So who here is growing in true organic living soil?

Rrog

Well-Known Member
Hmmm... Well that's a good question. If the microbial action actually sped things up (my gut says it will) then maybe shave a week off at max. Again, speculation on my part. That would be a 20% rate increase, from 5 weeks to 4. Obviously the older the transplant, the more likely to survive. The issue is that it will take maybe 4 days for the clover to germinate, so that adds time.
 

Rrog

Well-Known Member
Yes, More air = better for aerobes.

Clover looks fine. All of it is good for what you're doing.
 

VTMi'kmaq

Well-Known Member
Yep- You can toss clover on the soil a week before chop if there's enough light down that low. After chop, their lighting needs are not great.
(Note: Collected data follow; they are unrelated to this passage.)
Relaxed structures: Pb4SSeTe2

Superlattices of Pb4SSeTe2 and Cd4SSeTe2 were built with (010) interfaces. Each has n planes of Pb and then n of Cd, and n was varied. Indices refer to the conventional cell of the ordered crystal (Pm). Each stands free: its atoms and lattice relaxed, so the two kinds of layer share one in-plane lattice. The two pure crystals are given unstrained, in the same structure.

Pb4SSeTe2 (Pm), relaxed in PBE (VASP):
{"group": "Pm", "cell": {"a": 4.616, "b": 4.491, "c": 12.647, "beta": 90.34}, "sites": [["Pb", "1a", 0.2449, 0, 0.6071], ["Pb", "1a", 0.2899, 0, 0.1331], ["Pb", "1b", 0.752, 0.5, 0.8837], ["Pb", "1b", 0.8182, 0.5, 0.3689], ["S", "1a", 0.2064, 0, 0.3743], ["Se", "1b", 0.7237, 0.5, 0.1296], ["Te", "1a", 0.2356, 0, 0.8777], ["Te", "1b", 0.7293, 0.5, 0.6254]]}

Relaxed structures: Sn8Si7C

One point defect at a time was put into Sn8Si7C: Si vacancy (site 3 of 7); Sn-on-Si antisite (site 7 of 7); Sn vacancy (site 2 of 8). The perfect cell has 32 atoms. Its lattice was held, and the atoms relaxed.

Sn8Si7C (P1), relaxed in r2SCAN (our DFT code):
32
Lattice="0 -8.2461 0 9.1275 -2.0615 0.0468 0.5363 2.0615 10.8251" pbc="T T T"
Sn 2.734 -8.246 0.302
Sn 2.734 -4.123 0.302
Sn 4.489 -6.184 1.123
Sn 4.489 -2.061 1.123
Sn 8.565 -8.247 2.207
Si 0.944 -4.124 2.195
Sn 8.565 -4.124 2.207
Si 0.944 -0.001 2.195
Si 5.449 -6.184 3.627
Si 5.449 -2.061 3.627
Si 6.702 -8.246 3.992
Si 6.702 -4.123 3.992
Sn 1.778 -4.123 4.599
Sn 1.778 0 4.599
Sn 3.454 -6.185 5.28
Sn 3.454 -2.062 5.28
Si 7.678 -8.246 6.177
Si 7.678 -4.123 6.177
Si 9.005 -6.184 6.418
Si 9.005 -2.061 6.418
Si 4.085 -6.186 7.776
Si 4.085 -2.063 7.776
Sn 5.655 -4.124 7.885
Sn 5.655 -0.001 7.885
Sn 1.423 -4.123 8.62
Sn 1.423 0 8.62
C 2.593 -6.185 8.958
C 2.593 -2.062 8.958
Si 6.849 -4.123 10.135
Si 6.849 0 10.135
Sn 8.323 -6.184 10.398
Sn 8.323 -2.061 10.398

Sn8Si7C (P1), relaxed in PBEsol (our DFT code):
32
Lattice="0 -8.1718 0 9.1152 -2.0429 0.0573 0.5482 2.0429 10.7966" pbc="T T T"
Sn 2.72 -8.171 0.283
Sn 2.72 -4.085 0.283
Sn 4.497 -6.128 1.141
Sn 4.497 -2.042 1.141
Sn 8.539 -8.171 2.21
Si 0.944 -4.086 2.174
Sn 8.539 -4.086 2.21
Si 0.944 0 2.174
Si 5.449 -6.128 3.637
Si 5.449 -2.042 3.637
Si 6.698 -8.171 4.007
Si 6.698 -4.085 4.007
Sn 1.763 -4.087 4.577
Sn 1.763 -0.001 4.577
Sn 3.457 -6.13 5.28
Sn 3.457 -2.044 5.28
Si 7.676 -8.171 6.181
Si 7.676 -4.085 6.181
Si 8.999 -6.128 6.422
Si 8.999 -2.042 6.422
Si 4.084 -6.131 7.763
Si 4.084 -2.045 7.763
Sn 5.655 -4.088 7.87
Sn 5.655 -0.002 7.87
Sn 1.455 -4.085 8.586
Sn 1.455 0.001 8.586
C 2.592 -6.129 8.934
C 2.592 -2.043 8.934
Si 6.851 -4.087 10.114
Si 6.851 -0.001 10.114
Sn 8.344 -6.13 10.364
Sn 8.344 -2.044 10.364

Sn8Si7C (P1), relaxed in LDA (CP2K):
32
Lattice="0 -8.1244 0 8.9501 -2.0311 0.0373 0.5156 2.0311 10.6366" pbc="T T T"
Sn 2.691 -8.124 0.3
Sn 2.691 -4.062 0.3
Sn 4.387 -6.093 1.083
Sn 4.387 -2.031 1.083
Sn 8.403 -8.124 2.153
Si 0.93 -4.062 2.156
Sn 8.403 -4.062 2.153
Si 0.93 0 2.156
Si 5.324 -6.093 3.548
Si 5.324 -2.031 3.548
Si 6.565 -8.124 3.904
Si 6.565 -4.062 3.904
Sn 1.75 -4.063 4.523
Sn 1.75 0 4.523
Sn 3.369 -6.094 5.182
Sn 3.369 -2.031 5.182
Si 7.522 -8.124 6.07
Si 7.522 -4.062 6.07
Si 8.835 -6.093 6.308
Si 8.835 -2.031 6.308
Si 3.999 -6.094 7.633
Si 3.999 -2.032 7.633
Sn 5.532 -4.063 7.742
Sn 5.532 -0.001 7.742
Sn 1.382 -4.062 8.486
Sn 1.382 0 8.486
C 2.532 -6.093 8.81
C 2.532 -2.031 8.81
Si 6.712 -4.063 9.951
Si 6.712 -0.001 9.951
Sn 8.158 -6.094 10.213
Sn 8.158 -2.032 10.213

A neutral Si vacancy (site 3 of 7) in Sn8Si7C (P1), 32-atom cell, relaxed in r2SCAN (our DFT code):
31
Lattice="0 -8.2461 0 9.1275 -2.0615 0.0468 0.5363 2.0615 10.8251" pbc="T T T"
Sn 2.845 -4.109 0.295
Sn 2.231 -8.247 0.35
Sn 4.449 -6.405 1.085
Sn 4.446 -1.834 1.123
Si 1.036 -4.113 2.205
Sn 8.864 -8.389 2.411
Sn 8.81 -3.982 2.411
Si 5.469 -6.225 3.552
Si 5.461 -2.023 3.602
Si 6.763 -8.246 3.981
Si 6.683 -4.128 3.973
Sn 1.295 -0.014 4.106
Sn 1.861 -4.136 4.628
Sn 3.432 -6.392 5.186
Sn 3.409 -1.877 5.219
Si 7.665 -8.243 6.197
Si 7.64 -4.126 6.17
Si 8.998 -6.176 6.394
Si 8.967 -2.071 6.365
Si 4.069 -6.225 7.745
Si 4.093 -2.018 7.768
Sn 5.666 -4.137 7.906
Sn 5.704 0.015 7.955
Sn 1.405 -4.123 8.597
Sn 1.377 0.008 8.584
C 2.572 -6.192 8.863
C 2.614 -2.043 8.956
Si 6.936 -4.148 10.231
Si 6.895 0.03 10.224
Sn 8.459 -6.226 10.564
Sn 8.392 -2.018 10.564

A neutral Si vacancy (site 3 of 7) in Sn8Si7C (P1), 32-atom cell, relaxed in PBEsol (our DFT code):
31
Lattice="0 -8.1718 0 9.1152 -2.0429 0.0573 0.5482 2.0429 10.7966" pbc="T T T"
Sn 2.856 -4.07 0.276
Sn 2.137 -8.178 0.377
Sn 4.424 -6.394 1.11
Sn 4.43 -1.774 1.143
Si 1.036 -4.071 2.167
Sn 8.864 -8.336 2.403
Sn 8.81 -3.914 2.405
Si 5.469 -6.173 3.561
Si 5.464 -2.001 3.605
Si 6.772 -8.172 3.98
Si 6.682 -4.09 3.965
Sn 1.319 -0.01 4.078
Sn 1.874 -4.103 4.592
Sn 3.444 -6.36 5.204
Sn 3.417 -1.837 5.218
Si 7.674 -8.169 6.192
Si 7.643 -4.088 6.16
Si 9.005 -6.119 6.375
Si 8.978 -2.053 6.351
Si 4.062 -6.166 7.758
Si 4.096 -2 7.753
Sn 5.668 -4.1 7.894
Sn 5.71 0.017 7.942
Sn 1.431 -4.079 8.558
Sn 1.394 0 8.552
C 2.553 -6.137 8.86
C 2.615 -2.024 8.933
Si 6.921 -4.121 10.223
Si 6.888 0.033 10.214
Sn 8.474 -6.168 10.529
Sn 8.39 -2.008 10.537

A neutral Si vacancy (site 3 of 7) in Sn8Si7C (P1), 32-atom cell, relaxed in LDA (CP2K):
31
Lattice="0 -8.1244 0 8.9501 -2.0311 0.0373 0.5156 2.0311 10.6366" pbc="T T T"
Sn 2.776 -4.049 0.295
Sn 2.175 -8.127 0.376
Sn 4.341 -6.294 1.057
Sn 4.343 -1.826 1.091
Si 0.999 -4.052 2.167
Sn 8.702 -8.289 2.336
Sn 8.652 -3.898 2.341
Si 5.347 -6.131 3.482
Si 5.336 -1.995 3.53
Si 6.635 -8.127 3.883
Si 6.556 -4.064 3.877
Sn 1.294 -0.01 4.034
Sn 1.841 -4.078 4.546
Sn 3.355 -6.297 5.106
Sn 3.325 -1.85 5.126
Si 7.514 -8.122 6.082
Si 7.49 -4.064 6.057
Si 8.808 -2.04 6.248
Si 8.833 -6.085 6.274
Si 3.985 -6.13 7.624
Si 4.01 -1.991 7.624
Sn 5.547 -4.074 7.764
Sn 5.583 0.014 7.808
Sn 1.341 0.004 8.442
Sn 1.367 -4.059 8.454
C 2.501 -6.099 8.732
C 2.553 -2.015 8.806
Si 6.752 0.029 10.039
Si 6.788 -4.088 10.051
Sn 8.288 -6.132 10.361
Sn 8.224 -1.99 10.365

A neutral Sn-on-Si antisite (site 7 of 7) in Sn8Si7C (P1), 32-atom cell, relaxed in r2SCAN (our DFT code):
32
Lattice="0 -8.2461 0 9.1275 -2.0615 0.0468 0.5363 2.0615 10.8251" pbc="T T T"
Sn 2.709 -8.224 0.306
Sn 2.714 -4.144 0.312
Sn 4.495 -6.185 1.125
Sn 4.352 -2.059 1.265
Sn 8.548 -8.235 2.229
Si 0.94 -4.139 2.213
Sn 8.578 -4.135 2.23
Si 0.919 0.015 2.192
Si 5.441 -6.18 3.632
Si 5.431 -2.064 3.685
Si 6.683 -8.243 3.986
Si 6.697 -4.125 3.996
Sn 1.769 -4.126 4.595
Sn 1.779 0.002 4.59
Sn 3.438 -6.171 5.267
Sn 3.424 -2.075 5.298
Si 7.688 -8.244 6.147
Si 7.69 -4.125 6.172
Si 9.008 -6.184 6.415
Si 9.01 -2.061 6.412
Sn 5.601 0.004 7.736
Si 4.075 -6.167 7.752
Si 4.095 -2.081 7.761
Sn 5.674 -4.129 7.874
Sn 1.465 -4.106 8.594
Sn 1.467 -0.016 8.596
C 2.6 -6.185 8.952
C 2.626 -2.061 8.953
Si 6.845 -4.124 10.134
Sn 6.834 0 10.154
Sn 8.432 -6.072 10.404
Sn 8.431 -2.175 10.409

A neutral Sn-on-Si antisite (site 7 of 7) in Sn8Si7C (P1), 32-atom cell, relaxed in PBEsol (our DFT code):
32
Lattice="0 -8.1718 0 9.1152 -2.0429 0.0573 0.5482 2.0429 10.7966" pbc="T T T"
Sn 2.696 -8.136 0.288
Sn 2.701 -4.118 0.292
Sn 4.51 -6.13 1.149
Sn 4.341 -2.039 1.294
Sn 8.508 -8.168 2.23
Si 0.925 -4.107 2.178
Sn 8.552 -4.092 2.23
Si 0.921 0.019 2.174
Si 5.443 -6.121 3.648
Si 5.431 -2.047 3.702
Si 6.674 -8.169 4.008
Si 6.697 -4.086 4.012
Sn 1.742 -4.09 4.559
Sn 1.771 0.005 4.57
Sn 3.44 -6.104 5.269
Sn 3.421 -2.067 5.299
Si 7.693 -8.169 6.151
Si 7.693 -4.086 6.176
Si 9.004 -6.127 6.419
Si 9.008 -2.042 6.417
Si 4.077 -6.105 7.74
Si 4.096 -2.071 7.748
Sn 5.597 0.002 7.706
Sn 5.684 -4.092 7.865
Sn 1.502 -4.07 8.556
Sn 1.508 -0.014 8.557
C 2.605 -6.125 8.931
C 2.631 -2.047 8.933
Si 6.854 -4.086 10.12
Sn 6.814 -0.004 10.135
Sn 8.451 -6.027 10.365
Sn 8.456 -2.149 10.37

A neutral Sn-on-Si antisite (site 7 of 7) in Sn8Si7C (P1), 32-atom cell, relaxed in LDA (CP2K):
32
Lattice="0 -8.1244 0 8.9501 -2.0311 0.0373 0.5156 2.0311 10.6366" pbc="T T T"
Sn 2.668 -8.104 0.305
Sn 2.67 -4.082 0.309
Sn 4.393 -6.093 1.086
Sn 4.263 -2.03 1.209
Sn 8.384 -8.115 2.171
Si 0.924 -4.078 2.172
Sn 8.415 -4.073 2.174
Si 0.907 0.015 2.154
Si 5.316 -6.089 3.554
Si 5.307 -2.034 3.601
Si 6.546 -8.122 3.898
Si 6.561 -4.064 3.907
Sn 1.74 -4.066 4.518
Sn 1.751 0.003 4.516
Sn 3.353 -6.08 5.173
Sn 3.34 -2.045 5.198
Si 7.532 -8.122 6.041
Si 7.534 -4.063 6.065
Si 8.837 -6.093 6.306
Si 8.839 -2.031 6.304
Si 3.991 -6.076 7.612
Si 4.009 -2.05 7.618
Sn 5.482 0.003 7.605
Sn 5.551 -4.067 7.733
Sn 1.421 -4.046 8.462
Sn 1.425 -0.015 8.462
C 2.541 -6.093 8.807
C 2.564 -2.031 8.806
Si 6.711 -4.061 9.95
Sn 6.699 -0.001 9.965
Sn 8.253 -5.992 10.217
Sn 8.257 -2.131 10.222

A neutral Sn vacancy (site 2 of 8) in Sn8Si7C (P1), 32-atom cell, relaxed in r2SCAN (our DFT code) (doubtful: the result may have an error that comes from the set-up or the analysis):
31
Lattice="0 -8.2461 0 9.1275 -2.0615 0.0468 0.5363 2.0615 10.8251" pbc="T T T"
Sn 2.807 -4.105 0.34
Sn 4.41 -6.525 1.122
Sn 4.152 -1.489 1.234
Si 1.399 -0.179 2.111
Sn 8.806 -8.477 2.227
Si 0.943 -4.184 2.176
Sn 8.692 -4.078 2.257
Si 5.593 -6.203 3.502
Si 5.448 -2.004 3.592
Si 6.711 -4.083 3.941
Si 6.814 -8.275 3.975
Sn 1.797 -4.149 4.599
Sn 1.724 -0.029 4.657
Sn 3.581 -6.237 5.166
Sn 3.516 -2.065 5.337
Si 7.683 -8.236 6.205
Si 7.633 -4.113 6.157
Si 8.983 -6.16 6.404
Si 8.945 -2.071 6.472
Si 4.032 -6.185 7.729
Si 4.072 -2.071 7.844
Sn 5.66 -4.148 7.935
Sn 5.638 0.014 7.916
C 2.367 -6.176 8.47
Sn 1.382 -4.176 8.603
Sn 1.329 0.1 8.671
C 2.578 -2.059 9.008
Si 6.866 -4.149 10.215
Si 6.66 0.119 10.268
Sn 8.345 -6.217 10.458
Sn 8.162 -1.959 10.517

A neutral Sn vacancy (site 2 of 8) in Sn8Si7C (P1), 32-atom cell, relaxed in PBEsol (our DFT code) (doubtful: the result may have an error that comes from the set-up or the analysis):
31
Lattice="0 -8.1718 0 9.1152 -2.0429 0.0573 0.5482 2.0429 10.7966" pbc="T T T"
Sn 2.808 -4.075 0.322
Sn 4.321 -6.523 1.158
Sn 4.171 -1.522 1.239
Si 1.503 -0.107 2.003
Si 0.935 -4.126 2.144
Sn 8.788 -8.404 2.249
Sn 8.729 -3.966 2.278
Si 5.597 -6.144 3.484
Si 5.451 -1.994 3.591
Si 6.722 -4.043 3.94
Si 6.802 -8.198 3.982
Sn 1.787 -4.121 4.572
Sn 1.701 -0.001 4.584
Sn 3.607 -6.183 5.177
Sn 3.507 -2.031 5.317
Si 7.678 -8.162 6.206
Si 7.63 -4.077 6.154
Si 8.978 -6.105 6.405
Si 8.949 -2.054 6.462
Si 4.03 -6.13 7.742
Si 4.058 -2.053 7.821
Sn 5.662 -4.105 7.927
Sn 5.64 0.006 7.905
C 2.365 -6.124 8.482
Sn 1.394 -4.127 8.585
Sn 1.342 0.074 8.65
C 2.565 -2.039 8.985
Si 6.817 -4.122 10.239
Si 6.67 0.092 10.256
Sn 8.338 -6.159 10.441
Sn 8.179 -1.969 10.509

A neutral Sn vacancy (site 2 of 8) in Sn8Si7C (P1), 32-atom cell, relaxed in LDA (CP2K) (doubtful: the result may have an error that comes from the set-up or the analysis):
31
Lattice="0 -8.1244 0 8.9501 -2.0311 0.0373 0.5156 2.0311 10.6366" pbc="T T T"
Sn 2.754 -4.051 0.333
Sn 4.258 -6.448 1.098
Sn 4.06 -1.51 1.192
Si 1.42 -0.135 2.034
Si 0.924 -4.108 2.135
Sn 8.631 -8.338 2.17
Sn 8.547 -3.985 2.196
Si 5.467 -6.112 3.415
Si 5.327 -1.981 3.51
Si 6.586 -4.022 3.848
Si 6.675 -8.153 3.886
Sn 1.769 -4.09 4.52
Sn 1.701 -0.016 4.556
Sn 3.509 -6.141 5.082
Sn 3.43 -2.03 5.231
Si 7.48 -4.054 6.046
Si 7.528 -8.115 6.097
Si 8.818 -6.07 6.298
Si 8.785 -2.041 6.356
Si 3.95 -6.093 7.605
Si 3.985 -2.04 7.695
Sn 5.542 -4.083 7.794
Sn 5.518 0.011 7.776
C 2.309 -6.087 8.362
Sn 1.343 -4.113 8.475
Sn 1.293 0.091 8.538
C 2.515 -2.032 8.858
Si 6.695 -4.096 10.054
Si 6.526 0.105 10.088
Sn 8.168 -6.123 10.27
Sn 8.001 -1.948 10.33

Set them off to the side of another grow and they'll grow fine.

When transplanting or simply inserting a seed or clone- just leave all the cover crop. It's still helping. As the Canna grows, the light will choke out the clover. Just cover it with amendments and it'll return from whence it came. All being digested and stored as future nutes. No waste. Couple pennies worth of seeds...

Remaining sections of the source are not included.